After last week’s mixed price movements, local oil players trimmed the cost of petroleum products as global prices posted their first weekly decline since late November 2019.
The Department of Energy (DOE) pegged the latest average Manila price per liter of gasoline (RON95) at P52.95, diesel at P44.90 and kerosene at P49.09.
Shell, Petron and Seaoil adjusted the prices of diesel and kerosene downward by P0.20 per liter and P0.30 per liter, respectively, but did not implement any price change for gasoline.
PTT and Clean Fuel imposed a P0.20 per liter rollback in the cost of diesel.
Some retailers adjusted the prices over the weekend but most of them implemented the rollback today.
The DOE said as of January 8, year-to-date adjustments stand at a net decrease of P0.10 per liter for gasoline, but a net increase of P0.40 per liter for diesel and P0.30 per liter for kerosene.
Reuters reported as of Friday last week, Brent crude settled at $64.98 a barrel, down by 39 cents, while West Texas Intermediate crude fell 52 cents to end at $59.04 per barrel.
The report cited that despite Iran’s warning of a revenge against the US, there has still been no disruption to Middle East oil production.
Likewise, the Energy Information Administration announced that US crude inventories rose unexpectedly last week as gasoline inventories surged by their most in a week in four years.

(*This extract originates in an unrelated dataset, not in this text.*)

DFT results

r2SCAN meta-GGA predicts that YAu6 (R-3) (no spin) has a formation enthalpy of -0.4 eV atom⁻¹. r2SCAN meta-GGA gives CaMgPb2 (Fm-3m) a formation enthalpy of -0.4 eV atom⁻¹. r2SCAN meta-GGA gives rhombohedral sodium niobium oxide (R3c) a formation enthalpy of -2.7 eV atom⁻¹. In experiments on NaNbO3 (orthorhombic perovskite, Pbcm), the formation enthalpy is -1299 kJ/mol (powder, 298 K, oxide melt solution calorimetry with thermochemical cycle). HSE06 hybrid DFT predicts that NaCl-type ytterbium(II) sulfide has a formation enthalpy of -2.3 eV atom⁻¹. When it is measured, the formation enthalpy is -97.9 kcal/mol (298 K). r2SCAN meta-GGA gives bismuth(I) bromide (Cmcm) a formation enthalpy of -0.5 eV atom⁻¹. r2SCAN meta-GGA predicts that Th5In3 (I4/mcm) has a formation enthalpy of -0.3 eV atom⁻¹. r²SCAN+rVV10 gives Sr3Sc2O5I2 (I4/mmm) a formation enthalpy of -3.2 eV atom⁻¹. DFT (PBEsol) gives Ti4AlSiC2 (P-6m2) a formation enthalpy of -0.8 eV atom⁻¹. r2SCAN meta-GGA predicts that Pa3Mo (Fm-3m) has a formation enthalpy of 0.3 eV atom⁻¹. HSE06 hybrid DFT gives BaPbTi2O6 (P4mm) a formation enthalpy of -2.8 eV atom⁻¹. r²SCAN+rVV10 gives Li4ThGe2 (R-3m) a formation enthalpy of -0.5 eV atom⁻¹. r2SCAN meta-GGA gives CaTiSi2O7·3H2O (P1) a formation enthalpy of -2.2 eV atom⁻¹. r²SCAN+rVV10 gives Zn3AlAsTe3 (R3m) a formation enthalpy of -0.5 eV atom⁻¹. r2SCAN meta-GGA gives Ta2WH3 (Cccm) a formation enthalpy of 0.0 eV atom⁻¹. HSE06 hybrid DFT predicts that Na2LuScO4 (P2/m) has a formation enthalpy of -2.9 eV atom⁻¹. rev-vdW-DF2 gives In2(NO2)Cl5 (P1) a formation enthalpy of -1.0 eV atom⁻¹. r2SCAN meta-GGA gives Na2ZnAlH2 (R3m) a formation enthalpy of -0.1 eV atom⁻¹. r2SCAN meta-GGA predicts that BaAu2Si2 (I4/mmm) has a formation enthalpy of -0.4 eV atom⁻¹. DFT-LDA gives Cs2K4Au3S2 (Immm) a formation enthalpy of -0.7 eV atom⁻¹. r2SCAN meta-GGA gives boron orthophosphate (P2/c) a formation enthalpy of -2.5 eV atom⁻¹. r²SCAN+rVV10 gives MgCd (Pm-3m) a formation enthalpy of -0.1 eV atom⁻¹. In the lab, MgCd (B19, Pmma) shows a formation enthalpy of -16.3 kJ/mol. r2SCAN meta-GGA gives TlInPb2 (P4/mmm) a formation enthalpy of 0.0 eV atom⁻¹. r2SCAN meta-GGA gives LiTe2 (P-3m1) a formation enthalpy of -0.3 eV atom⁻¹. r2SCAN meta-GGA gives Sr2CuNS (P4/mmm) a formation enthalpy of -1.2 eV atom⁻¹.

“We’re heading into a slack (fuel) demand period ahead of the summer driving season and rising inventories reminded folks this is still a somewhat oversupplied oil market,” John Kilduff, partner at Again Capital LLC in New York, explained in the same report.
Despite this scenario, markets are still eyeing the longer-term risks of conflict between the US and Iran, paired with the Organization of the Petroleum Exporting Countries plus allies including Russia’s move to further cut oil production this year.